Local Development
DDataflow also enables one to develop with local data. We see this though as a more advanced use case, which might be the first choice for everybody. First, make a copy of the files you need to download in dbfs.
ddataflow.save_sampled_data_sources(ask_confirmation=False)
Then in your machine:
ddataflow current_project download_data_sources
Now you can use the pipeline locally by exporting the following env variables:
export ENABLE_OFFLINE_MODE=true
# run your pipeline as normal
python yourproject/train.py
The downloaded data sources will be stored at $HOME/.ddataflow
.
Local setup for spark
if you run spark locally you might need to tweak some parameters compared to your cluster. Below is a good example you can use.
def configure_spark():
if ddataflow.is_local():
import pyspark
spark_conf = pyspark.SparkConf()
spark_conf.set("spark.sql.warehouse.dir", "/tmp")

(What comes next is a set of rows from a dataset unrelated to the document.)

Calculated properties

| compound | space group | case | functional | remark | result | measured |
|---|---|---|---|---|---|---|
| PtIr₃Nb₄ | P2/m | at 5 GPa | PET-MAD-S 1.6 (machine-learned potential) | - | mean atomic volume 16 A^3/atom | - |
| LiAu₇ | I4/mmm | - | LDA | doubtful: it includes the strain energy of another functional's geometry | ΔEf -0.2 eV atom⁻¹ | - |
| SnCdBeO₄ | P4̄2₁m | - | PBEsol | - | me* 0.12 m_e | - |
| C₁₀H₁₀Cl₂HgN₆O₂ | P1̄ | at 1 GPa | HSE06+D3 | - | theoretical band gap Eg 3.6 eV | - |
| In₃PAs₂ | P3̄m1 | - | GFN1-xTB (tight binding) | - | c44 91.74 GPa; VRH Poisson's ratio 0.346; longitudinal sound speed in the polycrystalline material 4.277 km s⁻¹; transverse elastic wave velocity in the polycrystal 2.075 km s⁻¹; elastic Debye temperature θD 257.9 K | - |
| PdCuCo₁₀ | P6̄m2 | - | optB88-vdW | - | average DOS within approximately ±0.4 eV of the Fermi level 1.006 states/eV per atom; electron spin polarization in an energy window around EF -43.22 %; largest local magnetic moment (spin contribution) 1.657 Bohr magnetons | - |
| L12 GaFe₃ | - | +2% uniaxial strain along [110] | MACE-MPA-0 (machine-learned potential) | - | mean atomic volume 12 A^3/atom | unstrained GaFe3 (Pm-3m): volume = 12.67 Å³/atom (diffraction) |
| WCrNi6 | Pmm2 | -1% uniaxial strain along [010] | PBEsol | - | magnetic moment 0.0 μ_B/atom | - |
| ReNi5Al | P4/mmm | - | r2SCAN | - | theoretical band gap Eg 0.0 eV | - |
| RhLaCd₂ | Cmcm | +3% uniaxial strain along [010] | PBEsol+DMFT | - | highest long-lived on-site d-electron moment in the paramagnetic (PM) phase 0.031 Bohr magnetons; maximum instantaneous local moment of a d shell 1.087 Bohr magnetons; quasiparticle mass enhancement 1.036 | - |
| CdB₂O₄ | I4/m | on the lattice of MgB2O4 | mTASK | - | me* 0.61 m_e | - |
| Fe₃WTi₂ | P4/mmm | - | PBEsol | - | lowest zone-centre optic mode frequency (negative when imaginary) 103.2 cm⁻¹ | - |
| Al₃Cr₄Hf | P4/mmm | - | r2SCAN | - | theoretical band gap Eg 0.0 eV | - |
| Ag₂CaO₄ | I4₁/a | - | r2SCAN | - | mean atomic volume 13 A^3/atom | - |
| Ti2Fe2In | P4/mbm | - | r2SCAN | doubtful | magnetic moment 0.6 μ_B/atom | - |
| MgSnPb₃Te₅ | R3m | -3% uniaxial strain along [11-20] | N12-SX | - | theoretical band gap Eg 0.8 eV | - |
| La3LuBiSb3 | Amm2 | +1.5% biaxial strain in the (001) plane, other dimensions held | PET-OMAD-S (machine-learned potential) | doubtful: it relaxed to a cell whose proportions differ from the given one's by over 8% | ΔE vs. the undeformed cell 5.310 meV atom⁻¹; average in-plane stress (σxx + σyy)/2 (tensile > 0) 1.670 GPa | - |
| H₃GaNF₃ | Aem2 | +2.25% biaxial strain in the (010) plane | PBEsol | - | theoretical band gap Eg 5.3 eV | - |
| AlMn₂B₂ MAB phase | Cmmm | +2% uniaxial strain along [001] | HSE06 | - | average DOS within approximately ±0.2 eV of the Fermi level 0.104 states/eV per atom; electron spin polarization in an energy window around EF 98.96 %; largest local magnetic moment (spin contribution) 0.631 Bohr magnetons; ΔE vs. the undeformed cell 5.973 meV atom⁻¹; uniaxial stress (tension positive) 10.68 GPa | unstrained AlMn2B2 (Cmmm): ordered moment = 0.71 μB (for Mn, at 1.6 K, by neutron diffraction) |
| rock-salt CdTe | - | +1.5% biaxial strain in the (111) plane | GW (G0W0@PBEsol) | - | average DOS within approximately ±0.2 eV of the Fermi level 0.418 states/eV per atom; average vF 5.468 10⁵ m/s | - |
| CO₂-I | - | +1.5% uniaxial strain along [110] | HLE17 | - | me* 0.82 m_e | - |
| CaGe2S3 | I4/mmm | - | PBEsol | - | mean atomic volume 20 A^3/atom | - |
| Hf4MoIr3 | I4/mmm | - | PBEsol | - | compression modulus 217 GPa | - |
| AlB2-type TiB₂ | - | - | PBEsol | - | compression modulus 265 GPa | bulk modulus = 237 GPa |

Simulation summary

[vdW-DF2] CrRhPt14 [P4/mmm], Zn substituting for Pt (site 5 of 5), 1 in 28: density of states within about 0.4 eV of the Fermi energy = 1.248 states/eV per atom, spin polarisation near the Fermi level = 13.91 %, net μ_spin per cell = 3.959 Bohr magnetons, maximum local spin moment = 2.342 Bohr magnetons
[r²SCAN+D3(BJ)] orthorhombic magnesium vanadium oxide MgV2O4 [Imma], S_O defect (next to 2 Mg and 2 V), 1 in every 16 substituted: density of states within about 0.4 eV of the Fermi energy = 0.238 states/eV per atom, spin polarisation near the Fermi level = 99.98 %, net μ_spin per cell = 16 Bohr magnetons, maximum local spin moment = 1.788 Bohr magnetons
[DFT-r2SCAN] Rh4Ni [I4/m], neutral Ni-on-Rh antisite, 30-atom cell, Rh-rich: formation enthalpy = 0.05 eV
[DFT-r2SCAN] triclinic La13Zn2 intermetallic [P-1], Au_Zn defect, 1 in every 4 substituted: a = 6.676 Å, b lattice parameter = 8.829 Å, cell parameter along the c axis = 9.634 Å, mean dopant–neighbour distance over the 8 closest atoms = 3.247 Å, volumetric strain based on volume per atom = -0.036 %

Computed values

## one added water molecule (whole or as two hydroxyls) in amorphous In-Ga oxide (In:Ga = 3:1), mean over sites beside voids
HSE06 (relaxed in HSE06) results
remark: a learned potential made the glass; not checked against measurements, and a related check on crystals missed
relative energy of the two-OH form (intact molecule taken as zero): -0.65 eV

## bare Si(100) p(2×2) surface with tilted dimers, Ta atom (bonded to 5 F, and to Si of the surface) of intact adsorbed TaF5, coverage = 0.85/nm2
PBEsol ΔSCF on r2SCAN+rVV10 geometries results
remark: its lab check passed, but had no case like this; partly dissociated, with a bond stretched by over 18%; its calibration, in a metal, may not carry over; less sure, as electrons probably drifted into a level that the hole pulls down; less sure for a transition metal in a compound
BE(Ta 4f7/2) relative to E_vac of the surface prior to adsorption (single-line experimental calibration): 31.65 eV

## rhombohedral lithium tantalate (LiTaO₃) (#161), LiNbO₃-type, equibiaxial tensile strain in the (101̄0) plane, relaxed along the plane normal
r2SCAN results
strain energy at 0.8% biaxial strain: 1.1 meV per atom
strain energy at 2% biaxial strain: 7.5 meV per atom
strain energy at 4% biaxial strain: 29.0 meV per atom

## A15 Nb3Si (Pm-3n), r2SCAN structure
r2SCAN + Boltzmann transport with a constant relaxation time results
remark: this method missed its lab check on Hall coefficients for a constant mean free path; the lattice has imaginary phonons at 295 K in one or more functionals
low-field ordinary Hall constant at 295 K (positive if hole-like): 1.04 ×10⁻¹⁰ m³/C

spark_conf.set("spark.sql.catalogImplementation", "hive")
spark_conf.set("spark.driver.memory", "15g")
spark_conf.setMaster("local[*]")
sc = pyspark.SparkContext(conf=spark_conf)
session = pyspark.sql.SparkSession(sc)
return session
return SparkSession.builder.getOrCreate()
If you run into Snappy compression problem: Please reinstall pyspark!